Ferkans — Interactive Telecom Tutor

The Hardest Fairness Criterion

Sum-rate maximization — choosing powers to maximize $\sum_k R_k$ — is the most natural objective from a throughput perspective but also the most challenging to optimize. Unlike max-min fairness (quasi-concave) and proportional fairness (GP-amenable), the sum-rate objective is non-concave in the power vector due to the interference coupling. This section develops two powerful algorithmic frameworks: successive convex approximation (SCA) and the weighted minimum mean-square error (WMMSE) algorithm.

Definition:
Weighted Sum-Rate Maximization

The weighted sum-rate maximization (WSRMax) problem is

$\max_{\mathbf{p} \geq \mathbf{0}} \; \sum_{k=1}^{K} w_k \log_2\!\left(1 + \text{SINR}_k(\mathbf{p})\right) \quad \text{s.t.} \quad \sum_{k=1}^{K} p_k \leq P_t$

where $w_k > 0$ are user-specific weights. When $w_k = 1$ for all $k$ , this is the unweighted sum-rate problem. By varying the weights, one can trace the boundary of the achievable rate region.

The weights $w_k$ can encode priority (premium users get higher weight), queue state (users with more buffered data get higher weight), or fairness constraints (setting $w_k \propto 1/\bar{R}_k$ approximates proportional fairness).

Theorem: NP-Hardness of Sum-Rate Maximization

The weighted sum-rate maximization problem with interference is NP-hard in general. Specifically, even for the two-user interference channel with single-antenna nodes, the problem of finding the power allocation maximizing $w_1 R_1 + w_2 R_2$ is NP-hard when both users have non-zero interference coupling.

The difficulty arises from the non-concavity of the sum-rate function. Increasing $p_k$ improves $R_k$ (more signal) but hurts $R_l$ for $l \neq k$ (more interference). This creates a landscape with potentially many local maxima, and no polynomial-time algorithm is known to find the global optimum.

··········

:: Assigned task 1 ::
List everything that the weights $w_k$ can encode according to the text on sum-rate maximization, leaving out the remarks in parentheses.
:: Assigned task 2 ::
State what one can trace by varying the weights, as given in the text on sum-rate maximization.

:: Information supplied ::
··········

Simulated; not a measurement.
{"property": "migration barrier of a dopant or an impurity", "host": "C", "host_structure": "diamond-cubic", "guest": "Cu", "defect": "interstitial Cu", "charge": 1, "unpaired_electrons": 0, "choice_of_charge": "A rough first look in r²SCAN tried the charges +2, +1 and 0. This one was taken as the lowest of those over part of the gap. It needn't be the stable one at a given Fermi level.", "definition": "The highest point of the lowest path that was found on which the guest can travel without end in at least one direction, counted from the defect's lowest form (a form is a relaxed local minimum), at a fixed charge and spin. As for diffusion in equilibrium, the path needn't pass through that form, though a guest that starts there has to get out of it first. The guest may take a host atom's site while that atom stays beside it (within 3.3 Å for the lowest form, unless the path has a lower one, and about 4.7 Å on the way, or 0.3 Å more in the larger cell). It leaves out the energy to form the defect, and any trapping at others.", "method": "Plane-wave PAW DFT in our DFT code, on the host's r²SCAN lattice, with the supercell fixed and all atoms free. Forms were relaxed from many starts and joined by climbing-image elastic bands, in r²SCAN at 420 eV, in 128 sites with one mean-value k-point. The search then went on from its low forms and hops in 432 sites with the Γ point. In all it took 64 relaxations and 41 bands in r²SCAN. r²SCAN's barrier is from single points on the deciding structures, at 520 eV with one mean-value k-point. HSE06's adds to each of those the change from r²SCAN to HSE06 in the 128-site cell, where both relaxed the forms and the bands. HSE06 had no search of its own. The barrier has no spin polarisation. Single points at 420 eV, with the searches' k-points, then tested the lowest form and the highest saddle against r²SCAN's triplet and, if that lay under 2.5 eV above, against a start with opposite spins. Warnings about magnetism can come from those. A charged cell has a uniform background, and no correction, which would nearly cancel in a barrier. There is no zero-point, thermal, spin–orbit or added dispersion term.", "known_errors": "Against measured barriers of interstitials, r²SCAN missed 13 in covalent semiconductors, mostly silicon, by 0.11 eV on average (at worst 0.75 too low); 5 of H, Li and He in TiO₂, SnO₂ and In₂O₃ by 0.42 eV on average (at worst 1.15 too low); and 10 loosely measured ones, most in nitrides, by 0.43 eV on average (at worst 1.15 too low). HSE06 did about as well. None was of a halogen or in HfO₂, ZrO₂ or Al₂O₃, and a measured barrier can include trapping or be along a harder direction. The search can miss a lower form or path. A second one, with other random starts and twice the effort, moved 3 of 97 barriers by over 0.1 eV. VASP, on the same structures, came within 0.02 eV of 18 r²SCAN barriers of closed-shell defects in hosts with a gap, on average, and 0.11 at worst.", "doubts": ["Some of these results are doubtful; see the notes after them."], "migration_barrier_eV": {"r2SCAN": 0.04, "HSE06": 0.2}, "r2SCAN_barrier_is_for_travel": "in all three dimensions", "directions": {"about": "These are r²SCAN's as relaxed, and those by extent count from form A. Directions and planes are in the conventional cell, and stand for their equivalents, which together may span more dimensions than one path does. All but the lowest had a lighter search, and so are upper bounds.", "r2SCAN_barriers_by_extent_of_travel_eV": {"in all three dimensions": 0.05}}, "path": {"about": "Structures and energies here are r²SCAN's as relaxed, before the final single points, and energies count from form A. A letter stands for all of a form's copies by symmetry, and a hop may be taken either way. Up to five of the lowest forms are listed, with those on the path. Other atoms than those named may lie well off their sites.", "forms": {"A": {"r2SCAN_energy_eV": 0.0, "is": "Cu between the sites. Nearest to the guest are 6 C at 1.75 Å."}, "B": {"r2SCAN_energy_eV": 0.01, "is": "Cu between the sites. Nearest to the guest are 10 C at 1.73 to 1.92 Å."}}, "hops": [{"hop": 1, "between": ["A", "B"], "largest_moves": "Cu by 0.8 Å", "r2SCAN_energies_along_it_eV": [0.0, 0.03, 0.05, 0.03, 0.01], "is_the_highest": true}], "a_sequence_of_hops_that_repeats": [1, 1], "at_the_highest_saddle": "Nearest to the guest are 9 C at 1.68 to 2.06 Å."}, "r2SCAN_as_relaxed_by_sites_in_the_supercell_eV": {"128": 0.06, "432": 0.05}, "structures": {"about": "The cells are the host's r²SCAN ones. The atoms are those within 4.5 Å of the guest, in Å from it, as r²SCAN relaxed them. The saddle needn't lie beside the lowest form.", "space_group": "Fd-3m (227)", "conventional_cell_ang": [[3.56, 0.0, 0.0], [0.0, 3.56, 0.0], [0.0, 0.0, 3.56]], "supercell_ang": [[0.0, 10.68, 10.68], [10.68, 0.0, 10.68], [10.68, 10.68, 0.0]], "lowest_form": ["Cu 0.00 0.00 0.00", "C -1.57 0.65 -0.40", "C 0.65 0.39 1.57", "C 0.40 -1.57 -0.65", "C -0.63 1.58 0.38", "C -0.38 -0.63 -1.59", "C 1.59 -0.38 0.63", "C -1.32 -1.32 1.32", "C 1.33 1.33 -1.33", "C -2.29 -0.40 0.46", "C -0.39 -0.46 2.29", "C -0.46 -2.29 0.39", "C 0.41 2.30 -0.47", "C 0.47 0.41 -2.30", "C 2.30 0.47 -0.41", "C -1.37 2.31 1.38", "C -1.38 -1.38 -2.31", "C 2.31 -1.38 1.37", "C -2.29 1.39 -1.40", "C 1.39 1.40 2.29", "C 1.40 -2.29 -1.39", "C -1.32 0.46 3.12", "C -3.12 -1.32 -0.46", "C 0.46 -3.12 1.32", "C -2.23 1.35 2.24", "C 1.33 3.14 0.45", "C -0.44 1.33 -3.14", "C -2.24 -2.23 -1.35", "C 3.14 -0.45 -1.33", "C 1.35 -2.24 2.23", "C -1.34 2.24 -2.25", "C 2.24 2.25 1.34", "C 2.25 -1.34 -2.24", "C -3.15 0.47 1.36", "C 0.47 -1.36 3.15", "C -1.36 -3.15 -0.47", "C -0.45 3.16 -1.37", "C 3.16 1.37 0.45", "C 1.37 -0.45 -3.16", "C -2.21 -2.21 2.21", "C 2.23 2.22 -2.23", "C 0.46 2.26 3.14", "C -3.14 0.46 -2.26", "C -0.44 3.15 2.25", "C -2.25 -0.44 -3.15", "C 2.26 -3.14 -0.46", "C 3.15 -2.25 0.44", "C -3.16 2.27 -0.46", "C 2.27 0.46 3.16", "C -2.26 3.17 0.44", "C 0.46 -3.16 -2.27", "C 3.17 -0.44 2.26", "C -0.44 -2.26 -3.17", "C -4.01 -0.43 -1.35", "C -0.43 1.35 4.01", "C 1.35 -4.01 0.43", "C 0.45 4.03 1.34", "C -1.34 0.44 -4.03", "C 4.03 -1.34 -0.45", "C -4.02 1.36 0.44", "C 1.36 -0.44 4.02", "C -0.44 -4.02 -1.36", "C -1.34 4.04 -0.46", "C 4.04 0.46 1.34", "C 0.46 -1.35 -4.04"], "highest_saddle": ["Cu 0.00 0.00 0.00", "C 1.26 0.94 0.59", "C -0.88 -1.26 0.76", "C -0.87 0.78 -1.32", "C 0.02 -0.29 1.73", "C 0.19 1.80 -0.28", "C -1.82 -0.17 -0.30", "C 1.03 -1.08 -1.20", "C 2.02 -0.11 -0.28", "C 0.10 -2.05 -0.24", "C 0.10 -0.16 -2.13", "C -0.80 0.71 2.46", "C -0.76 2.55 0.63", "C -1.66 1.61 1.51", "C -2.60 0.73 0.63", "C 1.01 -1.08 2.47", "C 1.03 2.58 -1.20", "C 1.97 1.69 1.57", "C -2.61 -1.08 -1.17", "C 2.81 -1.04 0.64", "C 1.01 -2.86 0.64", "C 1.89 -1.94 1.52", "C -1.75 -2.03 1.58", "C 2.84 0.75 -1.19", "C -1.71 1.67 -2.10", "C -0.79 -2.86 -1.15", "C 1.01 0.74 -2.96", "C -0.79 -1.06 -2.96", "C 1.91 1.64 -2.06", "C -1.68 -1.95 -2.05", "C 1.91 -1.95 -2.06", "C 1.01 2.53 2.43", "C 0.11 1.62 3.31", "C -2.59 -1.07 2.44", "C -1.70 -0.17 3.33", "C 0.12 3.42 1.53", "C 2.81 0.74 2.43", "C -2.57 2.53 -1.16", "C -3.47 -0.17 1.53", "C -1.67 3.41 -0.27", "C 1.90 -0.16 3.32", "C -3.47 1.63 -0.27", "C -0.80 -2.87 2.45", "C 2.83 2.56 0.63", "C 0.10 -1.98 3.34", "C -2.60 -2.87 0.64", "C 1.92 3.44 -0.27", "C -0.78 2.54 -2.96", "C 3.69 -0.15 1.53", "C -2.59 0.73 -2.96", "C -3.48 -1.96 -0.26", "C 0.12 3.43 -2.07", "C -3.48 -0.16 -2.06", "C 0.11 -3.74 1.54", "C 3.70 1.64 -0.27", "C -1.69 -3.74 -0.26", "C 2.79 -2.84 -1.15", "C 3.68 -1.94 -0.26", "C 0.11 1.63 -3.84", "C 2.79 -1.05 -2.94", "C -1.68 -0.16 -3.84", "C 1.90 -3.73 -0.26", "C 1.00 -2.84 -2.94", "C 3.70 -0.15 -2.06", "C 0.11 -3.73 -2.05", "C 1.90 -0.16 -3.83", "C 0.11 -1.95 -3.83", "C -2.55 2.50 2.40", "C 1.00 0.73 4.20", "C -0.79 -1.06 4.21", "C 1.01 4.31 0.63"]}, "notes_on_the_results": {"doubts": ["The lowest form's or the saddle's largest moves, in the smaller cell and then in HSE06, add up to over 0.8 Å, so HSE06's value is less sure."]}, "warnings_in_any_run_including_those_set_aside": {"cutoff_below_recommended": "The cutoff of 420 eV is below the recommended 500 eV.", "lost_moment": "An atom or the cell lost its initial magnetic moment.", "changed_spin": "The magnetic moment of an atom or the cell changed by 0.2 Bohr magnetons between two SCF runs.", "neb_end_point": "The first end point is at least 0.008 eV higher than another geometry on the same side of the energy maximum, so the barrier from this end point is underestimated."}, "run_times": ["a first look at one charge, with several r²SCAN relaxations side by side, in our DFT code (129 atoms): 129 s on 16 vCPUs (AMD EPYC).", "a stretch of the search, which is many r²SCAN relaxations and elastic bands, in our DFT code, 3 runs (129 to 433 atoms): 1,648 to 6,609 s each on 16 vCPUs (AMD EPYC).", "r²SCAN single point, in our DFT code, 2 runs (129 atoms): 16 to 19 s each on 16 vCPUs (AMD EPYC).", "r²SCAN single point, at the higher cutoff and on the finer mesh, in our DFT code, 3 runs (433 atoms): 52 to 84 s each on 16 vCPUs (AMD EPYC).", "relaxations in r²SCAN and then in HSE06, in our DFT code, 2 runs (129 atoms): 61 to 65 s each on 16 vCPUs (AMD EPYC).", "elastic bands in r²SCAN and then in HSE06, with their ends' relaxations, in our DFT code (129 atoms): 376 s on 16 vCPUs (AMD EPYC).", "HSE06 single point, in our DFT code (129 atoms): 40 s on 16 vCPUs (AMD EPYC).", "r²SCAN single points that test a closed shell against spin-polarised states, in our DFT code, 3 runs (129 to 433 atoms): 45 to 190 s each on 16 vCPUs (AMD EPYC)."]}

··········

:: Answer 1 ::
- priority
- queue state
- fairness constraints

:: Answer 2 ::
The boundary of the achievable rate region.